If you’re looking for a stupid-easy, delicious, and healthy meal to add to your weekly rotation, look no further than these Chicken + Veggie Med Bowls. Prep ahead for office lunches all week long or save for a quick dinner that’s on the table in around 30 minutes!
I whipped this bowl up after I got a hankerin’ for some mediterranean-style food. What I love about this particular marinade is the creamy-tangy combo we’ve got going on with the plain greek yogurt. But we bring it back down a bit with some extra virgin olive oil, lemon juice + fresh dill. Don’t have fresh dill? No worries, dried works just as well! Really, as long as you’ve got some veggies, chicken + quinoa, you can whip together these Chicken + Veggie Med Bowls in a snap! (Or omit the chicken entirely and double on the veggies for a hearty vegetarian meal!)
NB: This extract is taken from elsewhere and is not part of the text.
0.9665, 0.8032, 0.7553], ["O", 0.6384, 0.3088, 0.5779], ["Y", 0.265, 0.2981, 0.7364], ["Y", 0.9778, 0.8322, 0.6393], ["Ta", 0.1482, 0.3021, 0.8493], ["Y", 0.6512, 0.1714, 0.9024], ["O", 0.0509, 0.5156, 0.4937], ["O", 0.8962, 0.6257, 0.5568], ["Y", 0.9092, 0.4207, 0.8984], ["Y", 0.1138, 0.0234, 0.5575], ["O", 0.6122, 0.8989, 0.6916], ["O", 0.5198, 0.0795, 0.5029], ["O", 0.8986, 0.999, 0.6622], ["O", 0.2714, 0.6264, 0.7568], ["O", 0.01, 0.9782, 0.7567], ["O", 0.9817, 0.0489, 0.4977], ["O", 0.0296, 0.9181, 0.8733], ["O", 0.7761, 0.8155, 0.6244], ["Y", 0.1833, 0.8411, 0.9085], ["O", 0.5627, 0.721, 0.9533], ["Y", 0.0509, 0.7178, 0.5227], ["O", 0.8085, 0.2444, 0.641], ["O", 0.4847, 0.6479, 0.6795], ["O", 0.1238, 0.7892, 0.7935]]}, "definitions": "The barrier for holes is the channel's valence edge less the insulator's, and that for electrons is the insulator's conduction edge less the channel's. By our own rule, the glass's valence edge passes over one filled level for every 20 anions, which in oxides usually puts it 0.2 to 0.7 eV under the highest, and with nitrogen can put it further. Its conduction edge passes over up to as many empty levels that are spread over fewer than ten atoms.", "run_times": ["r²SCAN and HSE06 on the channel's crystal in our DFT code (8 atoms): 227 s on 16 vCPUs (AMD EPYC).", "melt, quench and vibrations of the glass with PET-MAD, 6 runs (97 atoms): 1,615 to 3,636 s each on 4 vCPUs (AMD EPYC).", "r²SCAN relaxation of the glass in our DFT code, 6 runs (97 atoms): 122 to 611 s each on 16 vCPUs (AMD EPYC, Intel Xeon).", "levels of the glass in our DFT code, once with HSE06 and twice with dielectric-dependent PBE0, 6 runs (97 atoms): 213 to 469 s each on 16 vCPUs (AMD EPYC, Intel Xeon).", "melt and quench of the insulator on the channel with PET-MAD, 10 runs (223 atoms): 535 to 1,712 s each on 16 vCPUs (AMD EPYC, Intel Xeon).", "r²SCAN relaxation of the stack in our DFT code, 10 runs (223 atoms): 202 to 506 s each on 16 vCPUs (AMD EPYC, Intel Xeon)."]}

You can throw together this meal in around 30 minutes which makes it a weekly staple over here. Everything holds really well in the fridge so you can even prep-ahead for the work week! Looking for another prep-ahead bowl to add to your rotation? I gotchu covered with this Honey Chicken Teriyaki Bowl.
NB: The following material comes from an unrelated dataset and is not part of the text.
0.9493], ["O", 0.033, 0.4863, 0.6421], ["Al", 0.1807, 0.6609, 0.9478], ["O", 0.0878, 0.8142, 0.7589], ["O", 0.4376, 0.459, 0.9597], ["Al", 0.8879, 0.1115, 0.7172], ["N", 0.6376, 0.2284, 0.8545], ["Al", 0.6462, 0.5018, 0.6557], ["Al", 0.8756, 0.9357, 0.6664], ["O", 0.8246, 0.6444, 0.9611], ["Al", 0.3706, 0.1287, 0.7199], ["O", 0.0273, 0.7704, 0.866], ["Al", 0.69, 0.4135, 0.7158], ["O", 0.8403, 0.1546, 0.9615], ["Zr", 0.6316, 0.0678, 0.8797], ["N", 0.115, 0.7922, 0.6487], ["N", 0.8665, 0.5357, 0.9045], ["O", 0.8028, 0.9444, 0.734], ["Al", 0.6843, 0.0371, 0.6575], ["O", 0.8258, 0.3205, 0.7991], ["O", 0.7157, 0.3398, 0.9589], ["Zr", 0.4582, 0.1593, 0.6638], ["N", 0.3699, 0.332, 0.7989], ["Zr", 0.1461, 0.4174, 0.7653], ["Zr", 0.8671, 0.0324, 0.778], ["Zr", 0.5538, 0.7452, 0.8712], ["Al", 0.2934, 0.2993, 0.9435], ["Al", 0.7037, 0.7767, 0.718], ["N", 0.0997, 0.694, 0.7039], ["O", 0.8413, 0.7968, 0.6911], ["Zr", 0.9416, 0.6832, 0.6784], ["Al", 0.3869, 0.429, 0.886], ["N", 0.5535, 0.2289, 0.7011], ["O", 0.9083, 0.8761, 0.8238], ["O", 0.3988, 0.5216, 0.8535], ["Zr", 0.4006, 0.9065, 0.9262], ["Al", 0.9302, 0.8417, 0.8865], ["O", 0.3124, 0.4824, 0.7417], ["O", 0.5489, 0.7032, 0.6969], ["Al", 0.1967, 0.4853, 0.6596]]}, "definitions": "The barrier for holes is the channel's valence edge less the insulator's, and that for electrons is the insulator's conduction edge less the channel's. By our own rule, the glass's valence edge passes over one filled level for every 20 anions, which in oxides usually puts it 0.2 to 0.7 eV under the highest, and with nitrogen can put it further. Its conduction edge passes over up to as many empty levels that are spread over fewer than ten atoms.", "run_times": ["r²SCAN and HSE06 on the channel's crystal (4 atoms): 11 s on 16 vCPUs (Intel Xeon).", "melt, quench and vibrations of the glass with PET-MAD, 6 runs (122 atoms): 2,554 to 2,665 s each on 4 vCPUs (AMD EPYC).", "r²SCAN relaxation of the glass in the DFT code, 6 runs (122 atoms): 115 to 336 s each on 16 vCPUs (AMD EPYC, Intel Xeon).", "levels of the glass in the DFT code, once with HSE06 and twice with dielectric-dependent PBE0, 6 runs (122 atoms): 195 to 319 s each on 16 vCPUs (AMD EPYC, Intel Xeon).", "melt and quench of the insulator on the channel with PET-MAD, 10 runs (305 atoms): 1,423 to 2,037 s each on 16 vCPUs (AMD EPYC).", "r²SCAN relaxation of the stack in the DFT code, 10 runs (395 atoms): 333 to 900 s each on 16 vCPUs (AMD EPYC, Intel Xeon)."]}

Chicken + Veggie Med Bowls
- For the chicken:
- 1-lb boneless skinless chicken thighs (breasts are ok too)
- 1/2 cup plain greek yogurt
- 2 tbsp extra virgin olive oil
- 1 lemon, juiced
- 2 garlic cloves, minced
- 1-2 tbsp fresh dill, chopped
- Salt + pepper to taste
- For the veggies:
- 1 zucchini, diced
- 1/2 eggplant, diced
- 1 cup mushrooms, diced
- 1/2 tbsp olive oil
- 1 garlic clove, minced
- A pinch of fresh dill
- Salt + pepper to taste
- For the bowls:
- 1 cup uncooked quinoa
- Crumbled feta cheese (optional)
- Kalamata olives (optional)
- Tzatziki (optional)
- More fresh dill for topping
In a large ziploc bag or a large bowl, mix together chicken marinade ingredients. Add in the chicken and make sure the chicken is coated thoroughly. Marinade for at least 15 minutes in the fridge or up to 3 hours.
In a pot, pour 1 cup quinoa + 2 cups water. Cover and bring to a boil. Once boiling, lower heat to a simmer and let steam for 20 minutes.
Preheat grill to medium heat. Once hot, place chicken thighs on the grill for about 7 minutes per side depending on thickness of the thighs. If you're unsure if the chicken is done, cut open a thigh and see that the inside is no longer pink.
While the chicken is grilling, you can also saute your veggies. If you've got a grill safe pan, you can saute the veggies on the other side of your grill. If you don't, heat on stove-top over medium heat. Add olive oil, chopped veggies and seasonings. Saute until the veggies reach your desired doneness, about 10 minutes.
For plating, add quinoa to your bowl. Top with chopped veggies and bite-size chicken pieces. Add optional ingredients such as crumbled feta, kalamata olives, tzatziki, and more dill!